Boston College found that between 1988 and 2004, the overall returns on defined-benefit plan assets beat those of 401(k) plans by about one percentage point and attributed the 401(k) shortfall to participants’ “poor timing and investment mistakes.”


At a minimum, the new default investments will ensure that participants are diversified. The Center for Retirement Research report found that nearly 50 percent of 401(k) accounts were not diversified, with some participants having little or nothing in stocks and others investing only in them. The report concluded that using default investments that provide diversification should “significantly improve the performance of 401(k) plans.”


But compared with the investments that companies currently use as defaults, like stable-value and money market funds, the new default investments are more aggressive and more volatile. Are companies that sponsor 401(k) plans ready for the change?


The three types of investments that the Department of Labor proposed as defaults last fall are lifecycle funds, balanced funds and managed accounts. Consultants say plan sponsors’ interest seems centered on lifecycle funds, also known as target-date retirement funds, which invest in a manner appropriate for an employee planning to retire around the date specified in the fund’s title.


Lifecycle funds are “more aggressive compared with, say, money-market defaults of the past,” says Mark Ruloff, director of asset allocation for Watson Wyatt Investment Consulting, adding that money market defaults were not very good investments in the first place.


The new defaults “have better expected returns, but they also will have more volatility than the money market strategy,” he says.


He added that the lifecycle funds’ approach is basically an effort to deal with 401(k) participants’ shortcomings as savers: “The lifecycle funds are trying to compensate for [participants’] overspending and under-saving and long life by taking on more aggressive investment strategies.”


As lifecycle funds take over the task of investing participants’ savings, they are going beyond the stock and bond funds that make up the bulk of choices in 401(k) plans to add more sophisticated options, ranging from emerging-markets securities and high-yield bonds to real estate.


Donald Stone, president of Plan Sponsor Advisors, says some lifecycle funds already use “one or two or even more asset classes that you don’t see often in a core [401(k)] menu.”


He cited TIPS, high-yield bonds, emerging markets and even real estate. “Emerging markets is not anything you see on core investment menus.” And while some 401(k) plans offer real estate as an option, Stone said it is showing up more often in lifecycle funds.


Adding different types of investments, especially those whose performance tends to have a low correlation to the performance of traditional investments, “can in fact enhance returns and mitigate risks,” he says. “Real estate is a really good example of that.
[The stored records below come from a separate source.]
Relaxed structures: RbCaCO3F

Films of RbCaCO3F with (11-20) faces were cut to different thicknesses. Each has the bulk's composition, and bare surfaces. Indices refer to the conventional cell of the ordered crystal (P-6m2). The in-plane lattice was held at the bulk's, and all atoms relaxed.

RbCaCO3F (P-6m2), relaxed in HSE06:
{"group": "P-6m2", "cell": {"a": 5.17, "c": 4.593}, "sites": [["C", "1f", "2/3", "1/3", 0.5], ["Ca", "1d", "1/3", "2/3", 0.5], ["F", "1c", "1/3", "2/3", 0], ["O", "3k", 0.3811, 0.1905, 0.5], ["Rb", "1a", 0, 0, 0]]}

RbCaCO3F (P-6m2), relaxed in PBEsol:
{"group": "P-6m2", "cell": {"a": 5.124, "c": 4.55}, "sites": [["C", "1f", "2/3", "1/3", 0.5], ["Ca", "1d", "1/3", "2/3", 0.5], ["F", "1c", "1/3", "2/3", 0], ["O", "3k", 0.3763, 0.1882, 0.5], ["Rb", "1a", 0, 0, 0]]}

RbCaCO3F (P-6m2), relaxed in r2SCAN+D3(BJ)-ATM:
{"group": "P-6m2", "cell": {"a": 5.12, "c": 4.566}, "sites": [["C", "1f", "2/3", "1/3", 0.5], ["Ca", "1d", "1/3", "2/3", 0.5], ["F", "1c", "1/3", "2/3", 0], ["O", "3k", 0.3772, 0.1886, 0.5], ["Rb", "1a", 0, 0, 0]]}

The (11-20) surface of RbCaCO3F (P-6m2), 5.1 Å film, relaxed in HSE06:
14
Lattice="4.5931 0 0 0 8.9547 0 0 0 17.7935" pbc="T T F"
O 2.297 8.243 6.701
Rb 0 4.554 7.315
O 2.297 6.193 7.601
F 0 1.612 7.734
C 2.297 7.474 7.691
Ca 2.297 1.244 7.921
O 2.297 3.515 8.887
O 2.297 7.992 8.906
Ca 2.297 5.721 9.872
C 2.297 2.996 10.102
F 0 6.089 10.059
O 2.297 1.715 10.193
Rb 0 0.076 10.478
O 2.297 3.766 11.092

The (11-20) surface of RbCaCO3F (P-6m2), 5.1 Å film, relaxed in PBEsol:
14
Lattice="4.55 0 0 0 8.8748 0 0 0 17.7935" pbc="T T F"
O 2.275 8.188 6.687
Rb 0 4.498 7.369
O 2.275 6.12 7.592
C 2.275 7.41 7.681
F 0 1.59 7.788
Ca 2.275 1.239 7.938
O 2.275 3.495 8.883
O 2.275 7.932 8.91
Ca 2.275 5.677 9.856
F 0 6.028 10.005
C 2.275 2.973 10.112
O 2.275 1.682 10.202
Rb 0 0.061 10.425
O 2.275 3.751 11.106

The (11-20) surface of RbCaCO3F (P-6m2), 5.1 Å film, relaxed in r2SCAN:
14
Lattice="4.5815 0 0 0 8.8964 0 0 0 17.7935" pbc="T T F"
O 2.291 8.207 6.684
Rb 0 4.511 7.35
O 2.291 6.144 7.58
C 2.291 7.43 7.673
F 0 1.584 7.81
Ca 2.291 1.244 7.94
O 2.291 3.499 8.893
O 2.291 7.947 8.901
Ca 2.291 5.693 9.854
F 0 6.032 9.983
C 2.291 2.981 10.12
O 2.291 1.696 10.214
Rb 0 0.063 10.444
O 2.291 3.759 11.109

The (11-20) surface of RbCaCO3F (P-6m2), 5.1 Å film, relaxed in r2SCAN+D3(BJ)-ATM:
14
Lattice="4.5658 0 0 0 8.8679 0 0 0 17.7935" pbc="T T F"
O 2.283 8.181 6.679
Rb 0 4.493 7.346
O 2.283 6.12 7.578
C 2.283 7.405 7.669
F 0 1.585 7.808
Ca 2.283 1.243 7.94
O 2.283 3.49 8.898
O 2.283 7.924 8.896
Ca 2.283 5.677 9.853
F 0 6.019 9.986
C 2.283 2.971 10.124
O 2.283 1.686 10.216
Rb 0 0.059 10.447
O 2.283 3.747 11.114

The (11-20) surface of RbCaCO3F (P-6m2), 7.7 Å film, relaxed in HSE06:
21
Lattice="4.5931 0 0 0 8.9547 0 0 0 20.3554" pbc="T T F"
O 2.297 8.205 6.582
Rb 0 4.626 7.475
O 2.297 6.19 7.602
C 2.297 7.465 7.601
F 0 1.651 7.684
Ca 2.297 1.224 7.83
O 2.297 8.048 8.781
O 2.297 3.609 9.063
O 2.297 1.693 10.178
C 2.297 2.985 10.178
F 0 5.907 10.178
Ca 2.297 5.989 10.178
Rb 0 8.846 10.178
O 2.297 3.609 11.292
O 2.297 8.048 11.574
Ca 2.297 1.224 12.525
F 0 1.651 12.672
O 2.297 6.19 12.754
C 2.297 7.465 12.755
Rb 0 4.626 12.881
O 2.297 8.205 13.774

The (11-20) surface of RbCaCO3F (P-6m2), 7.7 Å film, relaxed in PBEsol:
21
Lattice="4.55 0 0 0 8.8748 0 0 0 20.3554" pbc="T T F"
O 2.275 8.143 6.585
Rb 0 4.571 7.53
O 2.275 6.113 7.616
C 2.275 7.397 7.611
F 0 1.639 7.723
Ca 2.275 1.219 7.846
O 2.275 7.985 8.804
O 2.275 3.588 9.055
O 2.275 1.657 10.178
C 2.275 2.959 10.178
F 0 5.85 10.178
Ca 2.275 5.946 10.178
Rb 0 8.776 10.178
O 2.275 3.588 11.301
O 2.275 7.985 11.552
Ca 2.275 1.219 12.51
F 0 1.639 12.632
O 2.275 6.113 12.739
C 2.275 7.397 12.745
Rb 0 4.571 12.826
O 2.275 8.143 13.77

The (11-20) surface of RbCaCO3F (P-6m2), 7.7 Å film, relaxed in r2SCAN:
21
Lattice="4.5815 0 0 0 8.8964 0 0 0 20.3554" pbc="T T F"
O 2.291 8.155 6.581
Rb 0 4.583 7.506
O 2.291 6.134 7.612
C 2.291 7.415 7.606
F 0 1.641 7.729
Ca 2.291 1.228 7.839
O 2.291 8.003 8.794
O 2.291 3.595 9.058
O 2.291 1.671 10.178
C 2.291 2.968 10.178
F 0 5.86 10.178
Ca 2.291 5.953 10.178
Rb 0 8.798 10.178
O 2.291 3.595 11.297
O 2.291 8.003 11.562
Ca 2.291 1.228 12.516
F 0 1.641 12.627
O 2.291 6.134 12.743
C 2.291 7.415 12.749
Rb 0 4.583 12.849
O 2.291 8.155 13.774

The (11-20) surface of RbCaCO3F (P-6m2), 7.7 Å film, relaxed in r2SCAN+D3(BJ)-ATM:
21
Lattice="4.5658 0 0 0 8.8679 0 0 0 20.3554" pbc="T T F"
O 2.283 8.131 6.581
Rb 0 4.564 7.508
O 2.283 6.11 7.611
C 2.283 7.39 7.606
F 0 1.64 7.734
Ca 2.283 1.228 7.842
O 2.283 7.977 8.794
O 2.283 3.586 9.059
O 2.283 1.662 10.178
C 2.283 2.959 10.178
F 0 5.839 10.178
Ca 2.283 5.932 10.178
Rb 0 8.77 10.178
O 2.283 3.586 11.297
O 2.283 7.977 11.562
Ca 2.283 1.228 12.514
F 0 1.64 12.621
O 2.283 6.11 12.744
C 2.283 7.39 12.75
Rb 0 4.564 12.848
O 2.283 8.131 13.774

The (11-20) surface of RbCaCO3F (P-6m2), 10.2 Å film, relaxed in HSE06:
28
Lattice="4.5931 0 0 0 8.9547 0 0 0 22.9174" pbc="T T F"
O 2.297 8.169 6.632
Rb 0 4.603 7.404
F 0 1.591 7.691
O 2.297 6.177 7.682
C 2.297 7.454 7.664
Ca 2.297 1.207 7.848
O 2.297 3.47 8.841
O 2.297 8.053 8.841
C 2.297 2.996 10.029
F 0 5.987 10.142
Ca 2.297 6.019 10.129
O 2.297 1.723 10.213
Rb 0 8.925 10.32
O 2.297 3.77 11.044
O 2.297 8.247 11.874
Rb 0 4.448 12.597
O 2.297 6.201 12.705
F 0 1.51 12.775
Ca 2.297 1.542 12.788
C 2.297 7.473 12.888
O 2.297 3.576 14.076
O 2.297 7.947 14.077
Ca 2.297 5.684 15.069
O 2.297 1.7 15.235
F 0 6.068 15.227
C 2.297 2.977 15.253
Rb 0 0.126 15.513
O 2.297 3.691 16.286

The (11-20) surface of RbCaCO3F (P-6m2), 10.2 Å film, relaxed in PBEsol:
28
Lattice="4.55 0 0 0 8.8748 0 0 0 22.9174" pbc="T T F"
O 2.275 8.12 6.637
Rb 0 4.552 7.466
F 0 1.599 7.745
O 2.275 6.106 7.686
C 2.275 7.393 7.671
Ca 2.275 1.208 7.879
O 2.275 3.481 8.882
O 2.275 7.989 8.863
C 2.275 2.967 10.067
F 0 5.911 10.139
Ca 2.275 5.951 10.128
O 2.275 1.681 10.218
Rb 0 8.842 10.315
O 2.275 3.719 11.109
O 2.275 8.156 11.808
Rb 0 4.404 12.602
O 2.275 6.119 12.699
F 0 1.474 12.778
Ca 2.275 1.513 12.79
C 2.275 7.404 12.85
O 2.275 7.918 14.035
O 2.275 3.551 14.054
Ca 2.275 5.646 15.039
O 2.275 1.668 15.232
C 2.275 2.956 15.246
F 0 6.036 15.172
Rb 0 0.115 15.451
O 2.275 3.683 16.281

The (11-20) surface of RbCaCO3F (P-6m2), 10.2 Å film, relaxed in r2SCAN:
28
Lattice="4.5815 0 0 0 8.8964 0 0 0 22.9174" pbc="T T F"
O 2.291 8.137 6.628
Rb 0 4.565 7.443
O 2.291 6.129 7.67
C 2.291 7.412 7.659
F 0 1.601 7.753
Ca 2.291 1.217 7.871
O 2.291 8.004 8.848
O 2.291 3.495 8.895
C 2.291 2.975 10.073
F 0 5.92 10.131
Ca 2.291 5.96 10.124
O 2.291 1.693 10.216
Rb 0 8.862 10.306
O 2.291 3.719 11.115
O 2.291 8.167 11.802
Rb 0 4.414 12.611
O 2.291 6.141 12.701
F 0 1.472 12.786
Ca 2.291 1.512 12.793
C 2.291 7.423 12.845
O 2.291 7.944 14.023
O 2.291 3.556 14.07
Ca 2.291 5.665 15.047
O 2.291 1.681 15.247
F 0 6.049 15.165
C 2.291 2.963 15.258
Rb 0 0.117 15.474
O 2.291 3.689 16.289

The (11-20) surface of RbCaCO3F (P-6m2), 10.2 Å film, relaxed in r2SCAN+D3(BJ)-ATM:
28
Lattice="4.5658 0 0 0 8.8679 0 0 0 22.9174" pbc="T T F"
O 2.283 8.114 6.629
Rb 0 4.548 7.447
O 2.283 6.105 7.669
C 2.283 7.387 7.659
F 0 1.604 7.758
Ca 2.283 1.217 7.875
O 2.283 7.978 8.848
O 2.283 3.492 8.907
C 2.283 2.965 10.081
F 0 5.898 10.134
Ca 2.283 5.938 10.126
O 2.283 1.683 10.217
Rb 0 8.832 10.305
O 2.283 3.702 11.127
O 2.283 8.136 11.79
Rb 0 4.398 12.612
O 2.283 6.117 12.7
F 0 1.464 12.783
Ca 2.283 1.504 12.791
C 2.283 7.399 12.836
O 2.283 7.926 14.011
O 2.283 3.544 14.07
Ca 2.283 5.651 15.042
O 2.283 1.671 15.249
F 0 6.038 15.159
C 2.283 2.953 15.258
Rb 0 0.114 15.47
O 2.283 3.68 16.289

The (11-20) surface of RbCaCO3F (P-6m2), 12.8 Å film, relaxed in HSE06:
35
Lattice="4.5931 0 0 0 8.9547 0 0 0 25.4793" pbc="T T F"
O 2.297 8.196 6.585
Rb 0 4.612 7.406
O 2.297 6.186 7.609
C 2.297 7.464 7.606
F 0 1.623 7.685
Ca 2.297 1.22 7.839
O 2.297 8.046 8.788
O 2.297 3.526 8.932
C 2.297 2.989 10.094
F 0 5.943 10.122
Ca 2.297 5.987 10.105
O 2.297 1.708 10.209
Rb 0 8.902 10.229
O 2.297 3.705 11.15
O 2.297 8.113 11.636
F 0 1.515 12.74
Ca 2.297 1.487 12.74
Rb 0 4.497 12.74
O 2.297 6.192 12.74
C 2.297 7.466 12.74
O 2.297 8.113 13.843
O 2.297 3.705 14.329
O 2.297 1.708 15.271
Rb 0 8.902 15.251
C 2.297 2.989 15.385
F 0 5.943 15.357
Ca 2.297 5.987 15.374
O 2.297 3.526 16.547
O 2.297 8.046 16.691
Ca 2.297 1.22 17.64
F 0 1.623 17.795
O 2.297 6.186 17.87
C 2.297 7.464 17.873
Rb 0 4.612 18.073
O 2.297 8.196 18.894

The (11-20) surface of RbCaCO3F (P-6m2), 12.8 Å film, relaxed in PBEsol:
35
Lattice="4.55 0 0 0 8.8748 0 0 0 25.4793" pbc="T T F"
O 2.275 8.136 6.61
Rb 0 4.559 7.487
O 2.275 6.11 7.645
C 2.275 7.398 7.638
F 0 1.617 7.748
Ca 2.275 1.216 7.878
O 2.275 7.985 8.831
O 2.275 3.518 8.96
C 2.275 2.962 10.125
F 0 5.884 10.142
Ca 2.275 5.936 10.128
O 2.275 1.67 10.227
Rb 0 8.826 10.248
O 2.275 3.671 11.197
O 2.275 8.049 11.628
F 0 1.5 12.74
Ca 2.275 1.479 12.74
Rb 0 4.456 12.74
O 2.275 6.113 12.74
C 2.275 7.397 12.74
O 2.275 8.049 13.852
O 2.275 3.671 14.282
Rb 0 8.826 15.231
O 2.275 1.67 15.253
F 0 5.884 15.337
C 2.275 2.962 15.354
Ca 2.275 5.936 15.352
O 2.275 3.518 16.519
O 2.275 7.985 16.648
Ca 2.275 1.216 17.602
F 0 1.617 17.731
O 2.275 6.11 17.834
C 2.275 7.398 17.842
Rb 0 4.559 17.992
O 2.275 8.136 18.87

The (11-20) surface of RbCaCO3F (P-6m2), 12.8 Å film, relaxed in r2SCAN:
35
Lattice="4.5815 0 0 0 8.8964 0 0 0 25.4793" pbc="T T F"
O 2.291 8.15 6.598
Rb 0 4.571 7.458
O 2.291 6.132 7.629
C 2.291 7.415 7.624
F 0 1.619 7.748
Ca 2.291 1.224 7.865
O 2.291 8 8.813
O 2.291 3.527 8.961
C 2.291 2.97 10.122
F 0 5.894 10.13
Ca 2.291 5.946 10.121
O 2.291 1.682 10.222
Rb 0 8.847 10.241
O 2.291 3.676 11.191
O 2.291 8.063 11.631
F 0 1.506 12.74
Ca 2.291 1.487 12.74
Rb 0 4.467 12.74
O 2.291 6.134 12.74
C 2.291 7.415 12.74
O 2.291 8.063 13.848
O 2.291 3.676 14.288
Rb 0 8.847 15.238
O 2.291 1.682 15.257
F 0 5.894 15.349
C 2.291 2.97 15.358
Ca 2.291 5.946 15.358
O 2.291 3.527 16.518
O 2.291 8 16.666
Ca 2.291 1.224 17.614
F 0 1.619 17.731
O 2.291 6.132 17.85
C 2.291 7.415 17.856
Rb 0 4.571 18.021
O 2.291 8.15 18.881

The (11-20) surface of RbCaCO3F (P-6m2), 12.8 Å film, relaxed in r2SCAN+D3(BJ)-ATM:
35
Lattice="4.5658 0 0 0 8.8679 0 0 0 25.4793" pbc="T T F"
O 2.283 8.126 6.605
Rb 0 4.553 7.467
O 2.283 6.108 7.636
C 2.283 7.39 7.631
F 0 1.621 7.758
Ca 2.283 1.223 7.874
O 2.283 7.975 8.821
O 2.283 3.523 8.973
C 2.283 2.961 10.131
F 0 5.874 10.143
Ca 2.283 5.925 10.131
O 2.283 1.673 10.225
Rb 0 8.818 10.248
O 2.283 3.66 11.203
O 2.283 8.039 11.631
F 0 1.501 12.74
Ca 2.283 1.486 12.74
Rb 0 4.452 12.74
O 2.283 6.11 12.74
C 2.283 7.391 12.74
O 2.283 8.039 13.848
O 2.283 3.66 14.276
Rb 0 8.818 15.231
O 2.283 1.673 15.255
C 2.283 2.961 15.349
F 0 5.874 15.336
Ca 2.283 5.925 15.349
O 2.283 3.523 16.506
O 2.283 7.975 16.659
Ca 2.283 1.223 17.606
F 0 1.621 17.721
O 2.283 6.108 17.843
C 2.283 7.39 17.848
Rb 0 4.553 18.012
O 2.283 8.126 18.874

It tends to dampen volatility and [over time] has enhanced returns as well.”


Ruloff says that putting alternative investments on a 401(k) investment menu has different ramifications than putting them in a lifecycle fund.


If investors could stash all their retirement money in emerging-market funds, they could see volatility like last week’s 9 percent sell-off in the Chinese stock market. But using a broad range of investments within a lifecycle fund “actually provides the opportunity to have less [overall] volatility,” Ruloff says.


If companies are concerned about the level of risk or volatility of lifecycle funds, the third type of proposed default, professionally managed accounts, may seem like a safer bet, since managed account providers divide participants’ assets among investments already in the 401(k) plan.


“The nice thing with managed accounts is you know exactly what’s being used,” says Jeff Maggioncalda, president and CEO of Financial Engines, a managed account and advice provider.


The shift toward a defined-benefit style of investing in 401(k) plans includes a change in the way goals are framed. Instead of the traditional focus on the total amount a participant has saved, plan providers and the companies sponsoring plans are beginning to consider how those assets will translate into retirement income.


“It’s not so much your balance, but if you’re on track to have the income you need,” Stone says. “That’s a very DB concept.”